Spotlight On – World Indigenous Peoples’ Conference on Education 2023

WIPCE (via Adelaide Convention Centre)

The World Indigenous People’s Conference on Education (WIPCE) is the largest and most diverse Indigenous education forum in the world.  

From the 26 - 30 September 2022, representatives from across the globe met in Tarndanya (Adelaide), the home of the Kaurna Nation of South Australia. 

Julie Bover (Reconciliation Australia), Prof. Reuben Bolt (Deputy Vice-Chancellor First Nations Leadership, Charles Darwin University) and Nina Ross (Reconciliation Australia) at WIPCE

The theme for WIPCE 2022 was Indigenous Education Sovereignty: Our Voices… Our Futures. Narragunnawali team members Nina Ross and Julie Bover attended the conference which featured an exciting program of keynote presentations, networking opportunities, interactive workshops, yarning circles, master classes through a rich and diverse cultural program. 

The Hon Linda Burney MP, Minister for Indigenous Australians, gave a rousing opening speech at the Welcome Ceremony before the Parade of Nations. She discussed truth-telling; our nation’s true history on the Frontier Wars and massacres; how education is pivotal to reconciliation; and spoke of the Government’s commitment to implementing the aspirations in the Uluru Statement from the Heart. 

Thelma Parker, from Reconciliation Australia, presented the ‘Waterhole Blanket Exercise’ which is the Australian version of the KAIROS Canada Blanket Exercise. This was an audience inclusive workshop that enabled participants to experience the true history of Australia and the impact colonisation has on First Nations Peoples.  

Karen Jones and Catherine Trindall gave the presentation Walking Together, Working Together – Partnership Agreement between the NSW Aboriginal Education Consultative Group and the NSW Department of Education. This keynote looked at the history of the partnership since 1999 and the renewed 2020-2030 agreement.  It focused on best practice for state-wide community involvement from early childhood to adult education.  

Dr Jennifer Caruso, an Eastern Arrente woman, drew from her PhD thesis titled The Colonial Gaze and the Marketing of Half-Caste Girls analysed how representations in mission newsletters in the 1940’s and 1950’s of young Aboriginal women on Croker Island can be read as an assimilation marketing strategy. 

Hayley McQuire, CEO of National Indigenous Youth Education Coalition and a Darumbal and South Sea Islander woman also MC’d the Official Opening of the conference with Professor Mark Rose.
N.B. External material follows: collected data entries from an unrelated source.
{"compound": "Rb3InH6", "space_group": "Fm-3m", "system": "on the lattice of Rb3RhH6", "method": "WC", "calculated minimum direct energy gap [eV]": 2.800}
{"compound": "wurtzite ZnO", "space_group": "P63mc", "method": "MGGAC", "calculated minimum direct energy gap [eV]": 1.322, "lab value": "band gap = 3.2 eV (bulk)"}
{"compound": "Cs2PdS2", "space_group": "Immm", "method": "MS2", "calculated minimum direct energy gap [eV]": 1.861}
{"compound": "Cl6 Pd1 S2", "space_group": "P-1", "method": "rVV10", "calculated minimum direct energy gap [eV]": 1.341}
{"compound": "Ca1 N1 O2 Sb1", "space_group": "Ima2", "method": "hybrid DFT (HSE06)", "calculated minimum direct energy gap [eV]": 2.155, "harmonic mean of the directional hole effective masses [m_0]": 1.459}
{"compound": "La1 Lu1 O3", "space_group": "P-6m2", "method": "LDA (VWN)", "calculated minimum direct energy gap [eV]": 2.003, "lab value": "La1 Lu1 O3 (perovskite, Pnma): optical gap = 5.6 eV"}
{"compound": "Ba2GeO4", "space_group": "Ama2", "method": "hybrid DFT (HSE06)", "calculated minimum direct energy gap [eV]": 5.277}
{"compound": "As1 P1 Ru1", "space_group": "Pmn2_1", "method": "rev-vdW-DF2", "calculated minimum direct energy gap [eV]": 0.879}
{"compound": "LiScNiSi", "space_group": "F-43m", "method": "mBJ", "calculated minimum direct energy gap [eV]": 1.025}
{"compound": "Cd2MgSe2Te", "space_group": "Immm", "system": "on the lattice of Pb2MgSe2Te", "method": "TASK", "calculated minimum direct energy gap [eV]": 0.394}
{"compound": "scheelite-type YVO4", "method": "DFT (LDA)", "calculated minimum direct energy gap [eV]": 2.722, "lab value": "YVO4 (I41/amd): band gap = 3.5 eV (host of activated phosphor)"}
{"compound": "Pb1 Sn4 Te5", "space_group": "I4", "method": "HISS", "remark": "doubtful: the cell's symmetry or starting geometry may have kept it from a lower structure", "calculated minimum direct energy gap [eV]": 0.465}
{"compound": "Br2 Cs2 I4 Na1 Rh1", "space_group": "C2/m", "method": "MGGAC", "calculated minimum direct energy gap [eV]": 2.145}
{"compound": "CaSnO2", "space_group": "Pmmn", "method": "hybrid DFT (HSE06)", "calculated minimum direct energy gap [eV]": 1.329}
{"compound": "Ac2 Br2 S1 Se1", "space_group": "P-4m2", "system": "+1% (001) biaxial strain", "method": "DFT (r2SCAN)", "calculated minimum direct energy gap [eV]": 3.639}
{"compound": "Ag1 Ba1 Cu1 Ge1 S3 Se1", "space_group": "P1", "method": "DD-r2SCANH", "calculated minimum direct energy gap [eV]": 1.974}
Computed values

When PdCu5Au6 (space group P4/mmm) is calculated with DFT-r2SCAN, the bulk modulus B_0 is 158 GPa. We ran DFT-r2SCAN on Ni2 Si1 Zn3(100) (space group Fd-3m, No. 227) (remark: on the Ni2Zn side of (100), O next to Ni and Zn, H to Ni) and found that its r2SCAN H2O(g) dissociative chemisorption barrier is 0.30 eV, its r²SCAN barrier height ΔE‡ for dissociating adsorbed H2O is 0.85 eV and its E_TS for H2O dissociation in r2SCAN is 0.3 eV. When La4 Li1 Ni1 (space group F-43m, No. 216) is calculated with DFT-r2SCAN, the average volume per atom is 30 Å³ per atom. We ran QSGW on Mg2Zn3TeS4 (space group R3m) and found that its computed energy band gap is 2.5 eV. When BaAuC6 (space group R-3m) is calculated with r2SCAN+rVV10, the equilibrium crystal shape (ECS) elongation is 1, the flatness of the Wulff construction is 9.65, the Wulff area fraction of the main facet family is 83 %, the average surface energy of the equilibrium crystal shape is 0.57 J/m² and the equilibrium morphology sphericity is 0.45. We ran DFT-r2SCAN on Ga1 Ni3 Sb1(10-10) (space group P-6m2, No. 187) (no spin) and found that its surface energy σ is 1.7 J/m². We ran DFT-PBEsol on Sc2S3 (space group P-1) and found that its formation enthalpy is -1.9 eV atom⁻¹. In the lab, Sc2S3 (Fddd) shows a formation enthalpy of -1171.5 kJ/mol (298 K). We ran r2SCAN+rVV10 on Al6 Cu10 Te16 Ti1 (space group I-43m, No. 217) and found that its density is 5.57 g/cc, its ΔE vs. competing phases is 2 meV atom⁻¹ and its cohesion energy is 3.66 eV atom⁻¹.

DFT results

## ordered Hg0.5Zn0.5Se (Pna2_1), (100) surface, 10.7 Å film
HLE16 results
ionization energy: 7.13 eV

## Sr2AuAl (R3m), (11-20) surface, 6.7 Å film
DFT-r2SCAN results
theoretical band gap: 0.00 eV

## GaNbO4 (C2/m), Zn_Ga, 16.7% Zn
DFT-r2SCAN results
theoretical widest gap near the Fermi level: 3.529 eV
theoretical gap between filled and empty levels: 0.390 eV

## TaPd5Al4 (P4/mmm), (101) surface, 8.7 Å film
DFT-r2SCAN results
mean distance to the nearest neighbour: 2.566 Å
distance between the film's outermost nuclei: 8.433 Å
shortest distance between two atoms: 2.520 Å

## Ta3W2Mo2 (P-1), (100) surface, 8.1 Å film
vdW-DF-cx results
work function: 4.17 eV

## Cu2SnBr6, Cu_Sn× in a sheet, 36-atom cell
DFT-r2SCAN results
work function: 6.17 eV

## SrMoF6 (Fm-3m)
DFT-r2SCAN results
theoretical band gap: 0.00 eV

## ScHf3Pt2 (Pmc2_1), (010) surface, 8.1 Å film
DFT-PBEsol results
surface energy: 2.11 J/m2

## NiAl12 (Im-3), (001) surface, 7.5 Å film
DFT-PBEsol results
surface energy: 1.07 J/m2

## GeSSe (P2_1/c), isolated sheet, 2 layers
r²SCAN+rVV10 results
ionization energy: 6.28 eV

## BaMgAuAg (R3m), (11-20) surface, 9.5 Å film
DFT-r2SCAN results
surface energy: 0.68 J/m2

## MnFe2Ni (P4mm), (110) surface, 6.9 Å film
DFT-PBEsol results
remark: doubtful
work function: 4.67 eV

She gave a keynote talk Voice/Youth, which inspired educators in the audience to remember that Aboriginal and Torres Strait Islander education can be student-led and pedagogical innovation dates back to ancient ways of being, knowing and belonging.  

Professor Mark Rose, Vice President of the Victorian Aboriginal Education Association Inc, with his inspiring keynote titled Futures was not only informative but reminded us that we all have a role to play, with his final words being: “Make trouble.” 

For over more than 30 years, WIPCE has grown to become a major international event in the Indigenous education movement. It was a valuable and exciting opportunity for all involved.